But what could motivate a man to admit to a crime he did not commit a willingly go to jail because of it? The truth behind the puzzle is as dark and perplexing as the human psyche—and as tragic as the half-truths of self-deception that lead to murder.
‘Elegant . . .deeply satisfying.’ Library Journal
‘With her deft characterizations and intriguing puzzle, Cooper provides a . . . fine British cozy.’ Publishers Weekly
PUBLISHERS WEEKLY
From a simple but intriguing academic premise, Cooper (Rotten Apples, etc.) constructs an engaging puzzle based on modern police science for her seventh Willow King mystery. English amateur sleuth and romance novelist Willow helps her wealthy friend Emma who, at work on her postgraduate criminology degree, is trying to find original material about lie-detectors and their usefulness in determining a suspect's guilt.
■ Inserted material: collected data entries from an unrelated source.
First-principles data

We ran RPBE//rev-vdW-DF2 on an adlayer of NO on Co/Si-terminated CoSi(100) (1.17 nm² cell) (remark: not checked against measurements; lies above a mixture of thinner and denser layers in rev-vdW-DF2) and found that its average adsorption energy per adsorbate at a coverage of 11.1 nm⁻² (negative if bound) is -0.96 eV and its average adsorption energy per adsorbate at a coverage of 11.9 nm⁻² (negative if bound) is -0.85 eV.
We ran rev-vdW-DF2 on an adlayer of NO on Si-terminated hexagonal MoSi2(10-11) (1.07 nm² cell) (remark: not checked against measurements; the surface itself rearranges) and found that its average adsorption energy per adsorbate at a coverage of 8.4 nm⁻² (negative if bound) is -1.90 eV.
When AlCl* on Mo(111) (surface cell area 1.2 nm²) is calculated with RPBE//rev-vdW-DF2 (remark: not checked against measurements), the average adsorption energy per adsorbate at a coverage of 9.2 nm⁻² (negative if bound) is -2.52 eV, the average adsorption energy per adsorbate at a coverage of 10.8 nm⁻² (negative if bound) is -2.33 eV and the average adsorption energy per adsorbate at a coverage of 11.6 nm⁻² (negative if bound) is -2.15 eV.
We ran r2SCAN+rVV10//rev-vdW-DF2 on the PF$_3$ adlayer on the Ni/Si-terminated NiSi(010) surface (b < a < c) (surface cell area 1.16 nm²) (remark: not checked against measurements) and found that its average adsorption energy per adsorbate at a coverage of 0.9 nm⁻² (negative if bound) is -1.32 eV, its average adsorption energy per adsorbate at a coverage of 1.7 nm⁻² (negative if bound) is -1.34 eV, its average adsorption energy per adsorbate at a coverage of 2.6 nm⁻² (negative if bound) is -1.36 eV, its average adsorption energy per adsorbate at a coverage of 3.5 nm⁻² (negative if bound) is -1.38 eV and its average adsorption energy per adsorbate at a coverage of 6.1 nm⁻² (negative if bound) is -1.12 eV.
We ran r2SCAN+rVV10//rev-vdW-DF2 on the NH$_3$ adlayer on the N-terminated ε-TaN(10-11) surface (surface cell area 1.12 nm²) (remark: not checked against measurements) and found that its average adsorption energy per adsorbate at a coverage of 0.9 nm⁻² (negative if bound) is -1.84 eV, its average adsorption energy per adsorbate at a coverage of 3.6 nm⁻² (negative if bound) is -1.66 eV, its average adsorption energy per adsorbate at a coverage of 4.5 nm⁻² (negative if bound) is -1.38 eV and its average adsorption energy per adsorbate at a coverage of 5.4 nm⁻² (negative if bound) is -1.19 eV.
We ran rev-vdW-DF2 on an adlayer of C6H6 on Ru(10-11) (1.59 nm² cell) (remark: not checked against measurements) and found that its average adsorption energy per adsorbate at a coverage of 0.6 nm⁻² (negative if bound) is -2.70 eV, its average adsorption energy per adsorbate at a coverage of 1.3 nm⁻² (negative if bound) is -2.63 eV, its average adsorption energy per adsorbate at a coverage of 1.9 nm⁻² (negative if bound) is -2.48 eV and its average adsorption energy per adsorbate at a coverage of 2.5 nm⁻² (negative if bound) is -2.39 eV.
When C$_2$H$_4$* on Rh(211) (surface cell area 1.07 nm²) is calculated with RPBE//rev-vdW-DF2, the average adsorption energy per adsorbate at a coverage of 6.6 nm⁻² (negative if bound) is -0.10 eV.
We ran r2SCAN+rVV10//rev-vdW-DF2 on Al-terminated Ni$_2$Al$_3$(10-11) with an adlayer of N(CH$_3$)$_3$ (surface cell area 1.21 nm²) (remark: not checked against measurements) and found that its average adsorption energy per adsorbate at a coverage of 0.8 nm⁻² (negative if bound) is -1.20 eV, its average adsorption energy per adsorbate at a coverage of 1.7 nm⁻² (negative if bound) is -1.12 eV and its average adsorption energy per adsorbate at a coverage of 2.5 nm⁻² (negative if bound) is -1.06 eV.
When the (110) facet of NiAl, Al/Ni-terminated, with adsorbed PF$_3$ (surface cell area 0.94 nm²) is calculated with r2SCAN+rVV10//rev-vdW-DF2 (remark: not checked against measurements; the surface itself rearranges; a forced packing, past saturation), the average adsorption energy per adsorbate at a coverage of 6.4 nm⁻² (negative if bound) is -0.84 eV.
We ran optB88-vdW//rev-vdW-DF2 on the (110) facet of IrAl, Al/Ir-terminated, with adsorbed CO (surface cell area 1.02 nm²) (remark: not checked against measurements) and found that its average adsorption energy per adsorbate at a coverage of 1.0 nm⁻² (negative if bound) is -2.11 eV, its average adsorption energy per adsorbate at a coverage of 3.9 nm⁻² (negative if bound) is -2.03 eV, its average adsorption energy per adsorbate at a coverage of 5.9 nm⁻² (negative if bound) is -1.95 eV, its average adsorption energy per adsorbate at a coverage of 7.8 nm⁻² (negative if bound) is -1.80 eV, its average adsorption energy per adsorbate at a coverage of 9.8 nm⁻² (negative if bound) is -1.50 eV and its average adsorption energy per adsorbate at a coverage of 11.7 nm⁻² (negative if bound) is -1.31 eV.
When the CH$_3$(ads) layer on C49-TiSi$_2$(021) (Si-term., a < c < b) (surface cell area 1.36 nm²) is calculated with rev-vdW-DF2 (remark: not checked against measurements), the average adsorption energy per adsorbate at a coverage of 0.7 nm⁻² (negative if bound) is -2.70 eV, the average adsorption energy per adsorbate at a coverage of 3.7 nm⁻² (negative if bound) is -2.55 eV, the average adsorption energy per adsorbate at a coverage of 5.2 nm⁻² (negative if bound) is -2.50 eV, the average adsorption energy per adsorbate at a coverage of 7.4 nm⁻² (negative if bound) is -2.41 eV and the average adsorption energy per adsorbate at a coverage of 8.8 nm⁻² (negative if bound) is -2.25 eV.
When an adlayer of CO on Si-terminated HfSi(210) (axes b < c < a) (1.07 nm² cell) is calculated with optB88-vdW//rev-vdW-DF2 (remark: not checked against measurements), the average adsorption energy per adsorbate at a coverage of 0.9 nm⁻² (negative if bound) is -1.39 eV, the average adsorption energy per adsorbate at a coverage of 3.7 nm⁻² (negative if bound) is -1.34 eV, the average adsorption energy per adsorbate at a coverage of 5.6 nm⁻² (negative if bound) is -1.35 eV, the average adsorption energy per adsorbate at a coverage of 7.5 nm⁻² (negative if bound) is -1.32 eV, the average adsorption energy per adsorbate at a coverage of 9.4 nm⁻² (negative if bound) is -1.21 eV and the average adsorption energy per adsorbate at a coverage of 11.2 nm⁻² (negative if bound) is -1.06 eV.
When an adlayer of NO on Si-terminated TaSi2(10-12) (1.53 nm² cell) is calculated with rev-vdW-DF2 (remark: not checked against measurements; the surface itself rearranges; at best metastable in rev-vdW-DF2), the average adsorption energy per adsorbate at a coverage of 5.2 nm⁻² (negative if bound) is -2.55 eV, the average adsorption energy per adsorbate at a coverage of 6.5 nm⁻² (negative if bound) is -2.49 eV and the average adsorption energy per adsorbate at a coverage of 9.2 nm⁻² (negative if bound) is -2.21 eV.
We ran RPBE//rev-vdW-DF2 on an adlayer of AlCl on Al/Rh-terminated RhAl(110) (1.01 nm² cell) (remark: not checked against measurements; the surface itself rearranges) and found that its average adsorption energy per adsorbate at a coverage of 9.9 nm⁻² (negative if bound) is -1.89 eV and its average adsorption energy per adsorbate at a coverage of 10.9 nm⁻² (negative if bound) is -1.65 eV.
When PF$_3$ adlayer on the Ru/Si-terminated RuSi(110) surface (CsCl structure) (surface cell area 0.97 nm²) is calculated with optB88-vdW//rev-vdW-DF2 (remark: not checked against measurements; at best metastable in rev-vdW-DF2; a forced packing, past saturation), the average adsorption energy per adsorbate at a coverage of 7.2 nm⁻² (negative if bound) is -0.30 eV.
We ran r2SCAN+rVV10//rev-vdW-DF2 on an adlayer of CO on W(110) (1.14 nm² cell) (remark: a forced packing, past saturation; lies above a mixture of thinner and denser layers in rev-vdW-DF2) and found that its average adsorption energy per adsorbate at a coverage of 15.8 nm⁻² (negative if bound) is -1.55 eV.
We ran optB88-vdW//rev-vdW-DF2 on C$_2$H$_4$* on Ir(211) (surface cell area 1.09 nm²) and found that its average adsorption energy per adsorbate at a coverage of 0.9 nm⁻² (negative if bound) is -1.94 eV, its average adsorption energy per adsorbate at a coverage of 1.8 nm⁻² (negative if bound) is -1.95 eV, its average adsorption energy per adsorbate at a coverage of 2.7 nm⁻² (negative if bound) is -1.95 eV, its average adsorption energy per adsorbate at a coverage of 3.7 nm⁻² (negative if bound) is -1.80 eV, its average adsorption energy per adsorbate at a coverage of 5.5 nm⁻² (negative if bound) is -1.48 eV and its average adsorption energy per adsorbate at a coverage of 6.4 nm⁻² (negative if bound) is -1.23 eV.
We ran r2SCAN+rVV10//rev-vdW-DF2 on an adlayer of AlF on Al-terminated γ-TiAl(110) (1.37 nm² cell) (remark: not checked against measurements; the slab's lower magnetic state isn't used) and found that its average adsorption energy per adsorbate at a coverage of 0.7 nm⁻² (negative if bound) is -2.62 eV, its average adsorption energy per adsorbate at a coverage of 2.2 nm⁻² (negative if bound) is -2.57 eV, its average adsorption energy per adsorbate at a coverage of 4.4 nm⁻² (negative if bound) is -2.62 eV, its average adsorption energy per adsorbate at a coverage of 8.8 nm⁻² (negative if bound) is -2.62 eV and its average adsorption energy per adsorbate at a coverage of 9.5 nm⁻² (negative if bound) is -2.62 eV.
When an adsorbed C$_6$H$_6$ layer on Mo–N-terminated β-phase Mo$_2$N(001) (surface cell area 1.08 nm²) is calculated with rev-vdW-DF2 (remark: not checked against measurements; at best metastable in rev-vdW-DF2; a forced packing, past saturation), the average adsorption energy per adsorbate at a coverage of 3.7 nm⁻² (negative if bound) is -0.68 eV.
When an adlayer of CH3 on Si-terminated CoSi2(111) (1.12 nm² cell) is calculated with optB88-vdW//rev-vdW-DF2 (remark: not checked against measurements), the average adsorption energy per adsorbate at a coverage of 0.9 nm⁻² (negative if bound) is -2.32 eV.
We ran r2SCAN+rVV10//rev-vdW-DF2 on an adlayer of NO on Al-terminated Al3Ta(110) (1.4 nm² cell) (remark: not checked against measurements; at best metastable in rev-vdW-DF2) and found that its average adsorption energy per adsorbate at a coverage of 2.9 nm⁻² (negative if bound) is -2.56 eV.
We ran rev-vdW-DF2 on an adlayer of CO on Co(0001) (0.85 nm² cell) (remark: not checked against measurements) and found that its average adsorption energy per adsorbate at a coverage of 1.2 nm⁻² (negative if bound) is -1.79 eV, its average adsorption energy per adsorbate at a coverage of 4.7 nm⁻² (negative if bound) is -1.83 eV, its average adsorption energy per adsorbate at a coverage of 7.1 nm⁻² (negative if bound) is -1.82 eV, its average adsorption energy per adsorbate at a coverage of 9.4 nm⁻² (negative if bound) is -1.83 eV, its average adsorption energy per adsorbate at a coverage of 10.6 nm⁻² (negative if bound) is -1.71 eV and its average adsorption energy per adsorbate at a coverage of 11.8 nm⁻² (negative if bound) is -1.65 eV.
When an adlayer of CO on Ni(111) (0.85 nm² cell) is calculated with r2SCAN+rVV10//rev-vdW-DF2 (remark: not checked against measurements; the surface itself rearranges; a forced packing, past saturation), the average adsorption energy per adsorbate at a coverage of 16.5 nm⁻² (negative if bound) is -1.25 eV.
When an adlayer of CH$_3$ on the Si termination of MnP-type RhSi(011) in the b < a < c setting (surface cell area 1.58 nm²) is calculated with RPBE//rev-vdW-DF2 (remark: not checked against measurements; the surface itself rearranges; at best metastable in rev-vdW-DF2; a forced packing, past saturation), the average adsorption energy per adsorbate at a coverage of 12.6 nm⁻² (negative if bound) is -0.71 eV.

What she seeks is a definitive miscarriage of justice. Willow, married to a police superintendent, uses her connections to find the odd case of Andrew Lutterworth. Convicted of killing a mother and baby in a car accident, Lutterworth at first denies and then confesses to the crime. But at the trial, he pleads innocent. When Emma first hooks him up to the polygraph, she is led to believe he is trying to hide something, although not necessarily his role in the crime. Digging into the case, Willow and Emma learn that Lutterworth's only child died unexpectedly of necrotising fasciitis, after which his wife apparently went mad. Further lie-detector tests on Lutterworth reveal his long-hidden secret and the reason for his contradictory behavior. In the meantime, Emma strengthens her friendship with Willow. With her deft characterizations and intriguing puzzle, Cooper provides a representative example of a fine British cozy.